In mathematical terms, over the long-run, a strong slope beats a high y-intercept.
Sadly, most companies make the mistake of hiring for experience and skills, rather than mindset. (Lots more about hiring in my blogs 8 Traits, and Why You Should Not Hire a T-Shaped Head of Growth). But let’s talk here briefly about leadership creating mindset.
How to Lead for Mindset?
The good news: If you, as a CEO, have that growth mindset, there are simple ways to seed that thinking in your team. Start by modelling the behaviour: Speak openly about your own mistakes and what you learned from them, and things you learn from your customers each day. Then, encourage people to talk openly about their mistakes (and more importantly the lessons they’ve learned)! Create a safe space where people can talk openly about their mistakes and uncertainties without fear of retribution.
You can bake these conversations into your operating rhythms. Make that part of your daily / weekly standups or weekly status emails, or make a Slack channel #lessons.
One example: Before we ran each A/B test at PayPal, I’d ask each person involved with the experiment (especially the senior execs) to make a public prediction about what they’d expect for a result. Then, when we had the actual results, we could compare them with our predictions (eliminating hindsight bias) and unpack the assumptions that led us to our correct or false conclusions.
Strength 5: Process
Execute fast, learn fast.
Once you’ve found your 10%, how do you maintain consistent focus on the highest impact work? Despite all the random ideas, suggestions and crises that crash in every day? Engineering teams have prioritised backlogs and short “sprints.” Why should your marketing team be any different?
First, make sure everyone in the company understands the rate-limiting step, and track it with a “north star metric.” Everyone in customer acquisition should be able to explain how, by a series of steps, their work impacts that number.

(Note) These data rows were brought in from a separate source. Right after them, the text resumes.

Q: What does ML-r2SCAN give for Sn2SbTe4 in No. 65?
A: The resistivity at 300 K is 69 μΩ cm.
Learned estimates of DFT results.

Zn(AlF4)2 (space group C2/c) was studied in ML-r2SCAN and r2SCAN+rVV10, where its highest polar longitudinal frequency equals 822 cm-1.
Within ML-r2SCAN+rVV10 and r2SCAN, SrHoAgSe2S (space group P6_3, no. 173) is found to have a highest polar longitudinal frequency of 282 cm-1.
CsHg2Cl5 (space group P21/m) was studied in ML-r2SCAN and r2SCAN+rVV10, where its highest polar longitudinal frequency equals 358 cm-1.
Within ML-DFT (r2SCAN), strontium orthostannate (space group P2_1/c, no. 14) is found to have a highest polar longitudinal frequency of 698 cm-1.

From there, you run a process that looks a lot like engineering. You’ve identified a small number of ideas that you want to try, and you prioritise them by effort and impact. Turn each idea into a “minimum viable test” that you can run in a week or two. For each idea, identify the riskiest assumption, develop a hypothesis, and run an experiment. If the results are promising, double-down.

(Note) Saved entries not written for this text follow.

Estimates, from a fitted model

Table. ML-estimated Vickers hardness H_V [gigapascals].
Li4MgSO6 | 3.23
La0.96Y0.04O0.94 (Fm-3m) | 5.7
NiAsFe | 3.96
Ce3Al4Ge6 | 4.06
ErMn2Si1.7Sn0.3 | 5.5
Fe2CdB2 | 8.3
B3.99K0.01N | 36.1
NaPTe | 1.66
Lu3B2 (P4/mbm) | 5.7
Ag3BiS3 | 1.04
Al4Cr3 | 5.2
Nb1.4Co0.6Si2Tb | 9.8
Na1.98Ga0.02Zn0.88Fe0.12SnTe4 (I-4) | 1.07
LaSe3 | 1.92
Cd5Sn2Ge3P10 | 6.0
Sr2CdIn3Sn4 | 1.68
MnCrNi | 3.57
CNb0.3Zr0.7 | 27.6
CrBrCu2 | 1.88
PbSc2Se2O2 | 3.44
ZrCuRh2 | 5.1
Ir2CuB2 | 10.2
CuHgS3As | 1.45
Nd0.2Er0.8PO4 | 7.3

The drumbeat of the process is a weekly growth meeting with the CEO, the analytics person, and the marketing team. Review the numbers, talk about the most important things you did last week, what you learned, and decide what you’ll do this week.
When Fast isn’t Fast
I hate to say “execute fast” because everyone thinks that means “type faster, fewer meetings, no chairs in meetings” etc. While these “life hacks” might make you move around your office faster, they do not move your company faster.
Remember from The Lean Startup that progress means moving quickly through the “build-measure-learn” feedback loop – running experiments, quickly turning unknowns into knowns. Same thing with growth – every piece of work you do is based on a set of critical assumptions. You need to identify your riskiest assumptions quickly and validate (or disprove) them via “minimum viable tests.” Even if you do not have enough traffic to run A/B tests, there are lots of fast powerful techniques to get this learning.
Silver Bullet Sauce
So that’s it, the secret sauce with the silver bullets mixed in. From these five strengths, great companies grow.
Before you invest in growth by…
● Spending money on Facebook or Adwords
● Building new product features for customer acquisition
● Hiring and training a salesperson
● Doing a re-brand
● Hiring a recruiter to find you a t-shaped head of growth…
… first take an honest look at your company and think about these five Core Strengths of Startup Growth. How do you rate? Does your company live these strengths every day? If not, any additional investment into tactics will be a waste of money and precious time.